Opinion
Case No. 5:19-cv-01963-RGK-MAA
10-22-2019
ORDER SUMMARILY DISMISSING PETITION FOR WRIT OF HABEAS CORPUS
I. INTRODUCTION
On October 14, 2019, Ana Karin Palacios-Bernal ("Petitioner"), represented by counsel, filed a document entitled "Petition in the Nature of Writ of Habeas Corpus and Application for Stay of Removal." ("Petition," ECF No. 1.) The Court construes the Petition as a petition for writ of habeas corpus pursuant to 28 U.S.C. § 2241 ("Section 2241"). Pursuant to Rule 4 of the Rules Governing Section 2254 Cases in the United States District Courts ("Habeas Rules") and the Court's obligation to consider its own jurisdiction, the Petition must be dismissed.

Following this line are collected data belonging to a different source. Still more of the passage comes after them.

Values from experiment

Experiment gives CoAsS (cobaltite, pseudocubic, a, b and c approximately equal) a unit cell of a = 5.58 Å, b = 5.58 Å, c = 5.58 Å.
Experiments find that Ni2SiO4 (α, olivine type) has a unit cell of a = 10.117 Å, b = 5.912 Å, c = 4.728 Å.
Experiment gives NiSbS (ullmannite) a unit cell of a = 5.933 Å.
Experiment gives KCl (Fm-3m, sylvine) a unit cell of a = 6.285 Å.
Experiments find that Ir2P (cubic) has a unit cell of a = 5.543 Å.
Experiments find that BaOs4Sb12 (Im-3, filled skutterudite) has a unit cell of a = 9.335 Å.
Experiment gives Na2Ge2S5 (orthorhombic) a unit cell of a = 12.847 Å.
Experiment gives LiZnVO4 (R-3, Zn2SiO4 type) a unit cell of a = 14.18 Å, c = 9.49 Å.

zirconium silicon sulfide
Bandgap: 0 eV

Zr₅Sb₃
Bandgap: 0 eV

Zr₃Pb
Bandgap: 0 eV

Re₂Zr
Bandgap: 0 eV

Rb₂ZrCl₄Br₂
Bandgap: 3.78 eV

Zr0.25Nb0.75
Bandgap: 0 eV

As measured, Zn (sublimation enthalpy at 25 C, 298 K) is found to have a cohesive energy of 130.5 kJ/mol.

As measured, Be (enthalpy of atomisation at 298 K, 298 K) is found to have a cohesive energy of 327.26 kJ/mol.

The Petition also invokes 28 U.S.C. § 2254. (Petition 1.) 28 U.S.C. § 2254 is available to a "a person in custody pursuant to the judgment of a State court." 28 U.S.C. § 2254(a). Petitioner avers she is in the custody of the United States Attorney General and his employees and agents pursuant to a removal order (Petition 1-2), not the judgment of a state court. Accordingly, a petition pursuant to Section 2241 is the only plausibly appropriate vehicle for her challenge.
II. BACKGROUND
Petitioner is a citizen of Guatemala who resides in this District. (Petition 1.) She is presently in the custody and control of United States Attorney General William P. Barr ("Respondent") in that she is subject to removal from the United States. (Petition 1-2.) Petitioner avers that she "has been the victim of a crime and will be the beneficiary of a 'U' visa entitling her to remain in the United States." (Petition 2.) Despite this, Respondent will not postpone her removal. (Id.) Petitioner challenges her imminent removal, "which will deny her the ability to utilize the benefits and advantages of a 'U' visa." (See id.) Petitioner prays for a stay of removal until her purported U visa expires. (Id.)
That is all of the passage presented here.